Not much better sleep last night either.  Disco finishes at 5.30AM, church bells ring at 5.30AM, sun comes up at around 5.30AM.  Bugger.

As a consequence, we get up early.  We have to move rooms (as planned) as someone else has the fancy room booked. Our new room is great, at the bottom of the complex, down four flights of stairs.  Going down is no big deal, but coming up takes some effort.  The porter(?) proves to be a lad of some strength and stamina, running our (heavy) bags down to the room and racing back up to get the remainder.  We’re happy to tip him!  The new room is certainly quieter (for the moment), with very thick walls, so let’s hope it keeps the disco noise out.

For today’s expeditions, we are going to visit the Incan ruins just outside of Cusco – Q’enco, Pukapucara and Sacsayhuaman.  Rather than take an expensive guided tour, we are recommended that it is easy to take a taxi up there and then move around by local bus.  The ruins at Q’enco are small but impressive.  Andrea is very much taken by the cave and sacrificial altar inside it.  Less impressive is the complete lack of information available to anyone that does not arrive on a guided tour.  No signs, no maps available, nothing.  Sadly, it becomes a recurring theme.  The Q’enco site is actually cut in half by the road.  The most impressive part is downhill, but the uphill part was also quite interesting and virtually deserted.

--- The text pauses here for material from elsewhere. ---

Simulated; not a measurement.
{"formula": "Ca5VO6", "space_group": "C2/m", "property": "surface energy and band edges", "of": {"face": "(1 3 1)", "termination": "Ca5VO6, with Ca5VO6 at 2.35 Å beneath it as cut"}, "method": {"name": "r²SCAN+U (U = 1 eV on V) on a slab, with HSE06 for the band edges that are marked so", "program": "dft", "known_error": "Magnets with a gap are untested, and on ten faces of other crystals ionisation energies were on average 0.8 eV too low in r²SCAN and 0.4 eV off in HSE06, and up to 1.7 and 1.1 too low. No slab in those tests had a U."}, "notes": ["The slab was started in the crystal's magnetic order, and no other was tried at the face.", "The band edges are the crystal's own, and leave out the face's states in the gap.", "The moments are sizes, for each element's outermost atoms, however deep those lie. Each is within a sphere whose radius is about 0.4 of its atom's shortest bond, so a change in that bond at the face changes the value by that alone.", "The cut breaks 15.0 Ca–O (2.34 to 2.44 Å) and 3.0 V–O (2.29 Å) bonds per nm², for the two new faces together.", "With a U, the d or f electrons at a face may have several states, and no other was sought.", "The slab is bare and stoichiometric. A learned potential (PET-OMat) chose its cut and starting positions, from which r²SCAN+U relaxed it, with its middle held. A reconstruction may have been missed.", "The remaining notes are on the crystal's structure and ground state.", "In our tests on oxides, the gap in r²SCAN with a U missed measured ones by 0.5 eV on average, and was about as often too wide as too narrow.", "r²SCAN+U can choose the wrong magnetic order, or give one to a crystal that really has none."], "caution": "Some of these results are doubtful; see the notes after them.", "structure": {"cell": {"a": 5.77, "b": 9.994, "c": 5.762, "beta": 109.48}, "sites": [["Ca", "2a", 0, 0, 0], ["Ca", "4g", 0, 0.3354, 0], ["Ca", "4h", 0, 0.167, 0.5], ["V", "2d", 0, 0.5, 0.5], ["O", "4i", 0.2591, 0, 0.7425], ["O", "8j", 0.2426, 0.339, 0.7448]], "relaxed_in": "r²SCAN+U (U = 1 eV on V)", "starting_structure": "a calculated one from the Alexandria database", "slab": {"atoms": 192, "thickness_A": 18.8, "surface_cell": {"a": 7.44, "b": 17.94, "gamma": 85.2}}}, "values": {"surface_energy_J_per_m2": 0.84, "ionisation_energy_eV": 2.25, "electron_affinity_eV": -0.13, "ionisation_energy_hse06_eV": 2.64, "electron_affinity_hse06_eV": -0.58, "gap_at_face_eV": 1.44, "empty_surface_states_below_conduction_bottom_eV": 0.94, "tensile_surface_stress_averaged_over_directions_N_per_m": 2.1, "outer_atoms_move_out_from_slab_middle_A": {"O": -0.05, "Ca": 0.0, "V": -0.2}, "moment_within_spheres_of_topmost_atoms_μB": {"V": 2.22}, "their_moment_within_spheres_in_the_crystal_μB": {"V": 2.3}}, "ground_state": {"method": "r²SCAN+U", "program": "dft", "energy_above_hull_meV_per_atom": 28, "magnetic_order": "antiferromagnetic"}, "notes_on_the_results": {"notes": ["Those differ slightly, which adds to the error of any difference between the runs, and can by itself fail a check.", "The lowest of the face's empty states lies only 0.80 eV under the vacuum level, and so may reach well outside the face.", "The remaining notes are on the crystal's structure and ground state.", "The lowest calculated mixture of competing phases rests on the fitted energy of V, with which that metal's compounds are usually off by 0.1 eV for each of its atoms, and seldom by over 0.3. Alloys and other metal-rich compounds of V are left out in r²SCAN+U, and one of them might lower the mixture."]}, "run_times": {"this_property": ["The learned potential PET-OMat, first guess at the structure, which DFT may not use (24 atoms): 9 s on 4 vCPUs (AMD EPYC).", "The learned potential PET-OMat, screening and relaxations of candidate slabs, 5 runs: from 16 s (at most 96 atoms) to 5.4 min (at most 96 atoms, 11 faces) on 16 vCPUs (AMD EPYC), summing to 10 min.", "r²SCAN+U relaxation in a fixed cell, 6 runs (spin-polarised, cell with vacuum): from 77 s (120 atoms, 3 k-points, 4 steps) to 5.3 min (192 atoms, 4 k-points, 4 steps) on 16 vCPUs (AMD EPYC), summing to 15 min.", "r²SCAN+U single point, 9 runs (spin-polarised): from 17 s (24 atoms, 66 k-points) to 5.3 min (192 atoms, 6 k-points, cell with vacuum) on 16 vCPUs (AMD EPYC), summing to 14 min.", "r²SCAN+U single point with band energies, 2 runs (192 atoms, 6 k-points, spin-polarised, cell with vacuum): 11 min (bands at 12 k-points) and 11 min (bands at 17 k-points) on 16 vCPUs (AMD EPYC).", "r²SCAN+U single point with band energies (24 atoms, 30 k-points, bands at 1 k-point, spin-polarised): 27 s on 4 vCPUs (AMD EPYC).", "HSE06 single point with band energies (24 atoms, 30 k-points, bands at 4 k-points, spin-polarised): 51 s on 16 vCPUs (AMD EPYC).", "HSE06 single point, 3 runs (spin-polarised, cell with vacuum): from 6.1 min (72 atoms, 6 k-points) to 6.6 min (120 atoms, 2 k-points) on 16 vCPUs (AMD EPYC), summing to 19 min.", "r²SCAN+U single point, 2 runs (72 atoms, spin-polarised, cell with vacuum): 1.7 min (6 k-points) and 3.9 min (15 k-points) on 16 vCPUs (AMD EPYC).", "r²SCAN+U single point (120 atoms, 15 k-points, spin-polarised, cell with vacuum): 6.5 min on 32 vCPUs (AMD EPYC).", "r²SCAN+U single point with band energies (120 atoms, 15 k-points, bands at 22 k-points, spin-polarised, cell with vacuum): 6.4 min on 32 vCPUs (AMD EPYC).", "Together these used 30 vCPU-hours.", "These runs were for 3 cuts of its faces together."]}}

We caught the bus up to Pukapucara for the grand sum of 1 sol each.  There was no entrance person to check our ticket, however it is only a small site and didn’t take long to wander around.  It’s a nice site though.  We then head downhill in the bus to Sacsayhuaman.  If you pronounce it how us westerners do, you get “Sexy Woman”, or near enough to it. The bus drops us off at an intersection nearby, requiring a 10 minute walk in the hot sun.  I add more sunscreen to my neck, but the sun still has some serious bite to it.  On entering the site, we are greeted by a lady who offers to guide us around.  Thirty soles for an hour or 50 soles for 1.5 hours.  We decide that 1.5 hours seems fine and agree to that.  Turns out she is a great choice as a guide.  She takes us through a part we would never have found or understood and then through the more obvious parts of the remainder of the site – think big scale Inca masonry.  We are very impressed by the site and recommend it to anyone visiting Cusco – don’t miss it!

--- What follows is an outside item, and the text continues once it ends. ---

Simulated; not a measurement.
{"formula": "CaAgAs", "space_group": "Pnma", "property": "refractive index and optical absorption", "method": {"name": "r²SCAN by independent particles, moved to HSE06's gap, without excitons, local fields, phonons or spin–orbit coupling", "program": "dft", "known_error": "In our tests on 54 crystals with direct gaps over 1.2 eV, it missed the refractive index measured below the gap by 3% on average, while Abbe numbers were about a quarter too high, and absorption near the edge was often only half the measured."}, "notes": ["The onsets share the error of HSE06's gap. In our tests on 80 compounds of Cu or Ag, HSE06 missed the measured gap by 0.35 eV on average, and was usually too narrow."], "caution": "Some of these results are doubtful; see the notes after them.", "values": {"refractive_index_at_long_wavelengths": 3.57, "electronic_permittivity": 12.7, "refractive_index_at_589_nm": 4.32, "refractive_index_at_589_nm_by_polarisation": {"along a": 4.24, "along b": 3.76, "along c": 4.9}, "birefringence_at_long_wavelengths": 0.146, "birefringence_at_589_nm": 1.145, "abbe_number": null, "onset_of_direct_absorption_at_1_per_μm_eV": 0.5, "onset_above_band_gap_eV": 0.07, "onset_of_direct_absorption_at_10_per_μm_eV": 1.87, "direct_absorption_at_589_nm_per_μm": 17, "efficiency_of_an_ideal_solar_cell_0.5_μm_thick_by_direct_absorption_percent": 9.4}, "structure": {"cell": {"a": 7.294, "b": 4.285, "c": 8.241}, "sites": [["Ca", "4c", 0.0339, 0.25, 0.1838], ["Ag", "4c", 0.1341, 0.25, 0.558], ["As", "4c", 0.2496, 0.25, 0.8752]], "relaxed_in": "r²SCAN", "starting_structure": "a calculated one from the Open Quantum Materials Database"}, "ground_state": {"method": "r²SCAN", "program": "dft", "energy_above_hull_meV_per_atom": 14, "magnetic_order": "none"}, "notes_on_the_results": {"notes": ["Every transition is moved up by 0.21 eV, which makes the least direct gap 0.42 eV, as in HSE06. That is also its band gap.", "The transition across r²SCAN's least direct gap, at Γ, is allowed: its Kane energy 2|p|²/m is 1.54 eV, as a mean over polarisations (0.00 along a, 4.6 along b and 0.00 along c).", "Some polarisation reaches 1 per μm at 0.42 eV, and at 1.22 eV all of them do, a spread of 0.80 eV. By axis, it is first reached at 0.87 eV along a, 0.42 eV along b and 1.22 eV along c.", "Up to 7 eV, the mean ε₂, smoothed by 0.1 eV, has a peak of 18 at 3.3 eV.", "Light of 589 nm lies above the direct gap, so the index there is the real part of a complex one, which we haven't tested and which can change fast with the wavelength. The mean index rises by 0.0236 from 656 to 486 nm, for an Abbe number of 140.9, which doesn't count, since the crystal absorbs at or near those wavelengths.", "Sunlight (AM1.5G) offers 66.8 mA/cm² above the band gap of 0.42 eV, of which a film 500 nm thick on a mirror, with no reflection at its front, absorbs 58.8. With only the radiative loss of a perfect absorber with that gap, a film's efficiency would be 9.4%. That is as uncertain as the absorption near the edge.", "The shift exceeds the gap that it corrects, so the strength of the absorption near the edge is uncertain.", "The remaining notes are on the crystal's structure and ground state.", "The crystal lies 14 meV per atom above another structure of this formula, a measured one (COD 7209305) in space group P-62m.", "In r²SCAN, a gap as narrow as this crystal's is often half the real one, or less."]}, "run_times": {"this_property": ["HSE06 single point with band energies, 2 runs (12 atoms, 72 k-points): 27 s (bands at 3 k-points) and 40 s (bands at 4 k-points) on 16 vCPUs (AMD EPYC).", "r²SCAN single point with independent-particle optics (12 atoms, 144 k-points, 72-point k-mesh for the optics, 157 bands, k·p interpolation between the k-points): 82 s on 4 vCPUs (AMD EPYC).", "r²SCAN single point with independent-particle optics (12 atoms, 144 k-points, 1 k-point for the optics, 36 empty bands): 26 s on 4 vCPUs (AMD EPYC).", "Together these used 25 vCPU-minutes."]}}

From Sacsayhuaman, it’s only a 15 minute walk downhill back to our hotel.  In the street before ours, we spy the street name on a small sign – Calle Resbalosa (Slippery Street), which is quite amusing and looks completely appropriate, as the street is very steep and narrow.  While taking a photo, I spot a small sign regarding a restaurant called Organika, offering vegetarian food, salads etc.  Why not, we ask?  We carefully descend the street and just as we find a cross-street we recognise from yesterday, we find the restaurant.  It is very unassuming from outside, and at first glance inside too, however we are hungry and tired, so sit down to try something.  The menu looks really interesting, so who knows.  Turned out to be a fabulous lunch.  They grow their own organic vegetables and while selling to a whole bunch of local restaurants, decided they’d give their own restaurant a go just over a year ago.  They are doing a great job of it.  Well presented, delicious food.  Highly recommended to anyone in the area, as well as to those who aren’t.  Come and visit them and support a bunch of people having a go and doing a good job of it!

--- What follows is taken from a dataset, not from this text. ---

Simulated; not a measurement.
{"formula": "PrPt3B", "space_group": "P4mm", "property": "phonon-limited electrical resistivity", "method": {"name": "Harmonic phonons and their coupling to the electrons by linear response in r²SCAN, without spin–orbit coupling, and then the Boltzmann equation, whose result our own script scales to the converged plasma energy", "program": "our DFT code", "known_error": "In our tests it gave 0.35 to 1.6 times the measured resistivities of 37 compounds, and typically 0.85 times, but no crystal in those tests has 4f moments."}, "notes": ["The mesh of phonons stands for a supercell 12 Å wide. The electrons' smearing of 0.4 eV, with which the phonons were calculated, can hide a weak charge-density wave. For the sums over the Fermi surface, the phonons and their coupling were interpolated onto a much denser mesh.", "The resistivity that is given without an axis is the inverse of the conductivity's mean over directions, the mean free path is a mean too, and the plasma energy a root mean square.", "The 4f moments of Pr, which would scatter the carriers too, are left out. Spin–orbit coupling is left out, which may matter with Pt.", "In our tests on 20 superconductors, λ in r²SCAN was typically 1.5 times the value inferred from experiment.", "The remaining notes are on the crystal's structure and ground state.", "Pr is calculated as trivalent, with its 4f electrons held in the core, so their moment and levels are left out. Its PAW file is pslibrary's, regenerated with an added f projector that was set by agreement with VASP.", "The ground state's values with spin–orbit coupling are our DFT code's without it, plus the changes that VASP finds in r²SCAN, since our DFT code can't add it with our PAW files that hold 4f electrons in the core."], "caution": "Some of these results are doubtful; see the notes after them.", "values": {"resistivity_300K_microohm_cm": 8.2, "resistivity_by_axis_300K_microohm_cm": {"a": 8.3, "c": 8.1}, "resistivity_rise_300K_percent_per_K": 0.38, "resistivity_77K_microohm_cm": 1.4, "resistivity_of_8nm_wire_along_best_of_three_axes_300K_microohm_cm": 37, "current_weighted_mean_free_path_300K_nm": 38, "drude_lifetime_300K_fs": 42, "electronic_thermal_conductivity_by_wiedemann_franz_300K_W_per_m_K": 89, "plasma_energy_eV": 3.8, "plasma_energy_by_axis_eV": {"a": 3.7, "c": 3.8}, "root_mean_square_fermi_speed_1e6_m_per_s": 0.88, "states_of_both_spins_at_fermi_level_per_eV_per_atom": 0.11, "electron_phonon_coupling_lambda": 0.1, "transport_electron_phonon_coupling": 0.1, "phonon_energy_below_which_half_of_the_transport_coupling_lies_meV": 13, "phonon_energy_below_which_half_of_the_resistivity_at_77K_lies_meV": 11}, "structure": {"cell": {"a": 4.036, "c": 5.092}, "sites": [["Pr", "1a", 0, 0, 0], ["Pt", "1b", 0.5, 0.5, 0.116], ["Pt", "2c", 0.5, 0, 0.5165], ["B", "1b", 0.5, 0.5, 0.7028]], "relaxed_in": "r²SCAN", "starting_structure": "a measured one from the Crystallography Open Database"}, "ground_state": {"method": "r²SCAN", "program": "our DFT code", "energy_above_hull_meV_per_atom": 0, "magnetic_order_without_4f_moments": "none"}, "notes_on_the_results": {"notes": ["In μΩ cm, the resistivity is 1207 times the transport coupling, λ_tr, over the square of the plasma energy in eV, times 0.92 for how fully 300 K excites the phonons, and times 0.99 for the rest: the current favours the states that scatter least, and the bands change within kT of the Fermi level. The rise with temperature and the value at 77 K are by Ziman's formula, which at 77 K lay 10 to 80% above the full Boltzmann equation in our tests.", "The wire is a square one along a, the best of three directions at right angles, whose walls scatter every electron diffusely. Wires in other directions may differ: in our two tests on cubic metals, they gave up to 7% more in NiAl, and about twice as much in ReO₃.", "The mean free path isn't scaled to the converged plasma energy, and its convergence with the mesh for the Fermi surface wasn't checked. With an eighth of the points on the mesh for the Fermi surface, the resistivity comes out within 1%, and the wire's differs by under 1%. The full mesh's density of states is within 3% of the converged one. The phonons' own mesh wasn't refined. The phonons were calculated directly at none of the wavevectors that would double the primitive cell, so an instability there could be missed."]}, "run_times": {"this_property": ["Our DFT code, r²SCAN single point, 2 runs (5 atoms): 5 s (96 k-points) and 11 s (1,008 k-points) on 4 vCPUs (AMD EPYC).", "Our DFT code, r²SCAN relaxation (5 atoms, 490 k-points, 3 steps): 11 s on 4 vCPUs (AMD EPYC).", "Our DFT code, r²SCAN DFPT electron–phonon coupling with its ground state, Boltzmann resistivity and Eliashberg equations (5 atoms, 9×9×9 k-mesh, 3×3×3 q-mesh, 20×20×20 fine k- and q-mesh): 3.3 min on 60 vCPUs (Intel Xeon).", "Together these used 3.3 vCPU-hours."]}}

Back at the hotel, we survey the damage.  As mentioned, there was plenty of sun.  It was also my first day out and about in shorts for a while and while I put sunscreen on my neck and arms, I missed a few bits, including my face, nose and especially legs.  I’m surprised at how red they are – I’d felt the sun on my neck and arms but not anywhere else.  Disappointing effort on my behalf.  As the night wears on, I look more and more like Rudolph!

We book tickets on the train from Ollantaytambo to Aguas Calientes for our visit to Machu Picchu.  Pretty darn expensive, but we’re making up for it by taking the cheap option from Cusco to Ollantaytambo – a collectivo which costs 10 soles each, which is about 4 dollars.  The trick with collectivos though, is that they only leave when they are full.  We’ll see how that goes.

There is heavy rain before and during our dinner.  Let’s hope that’s not a sign of things to come.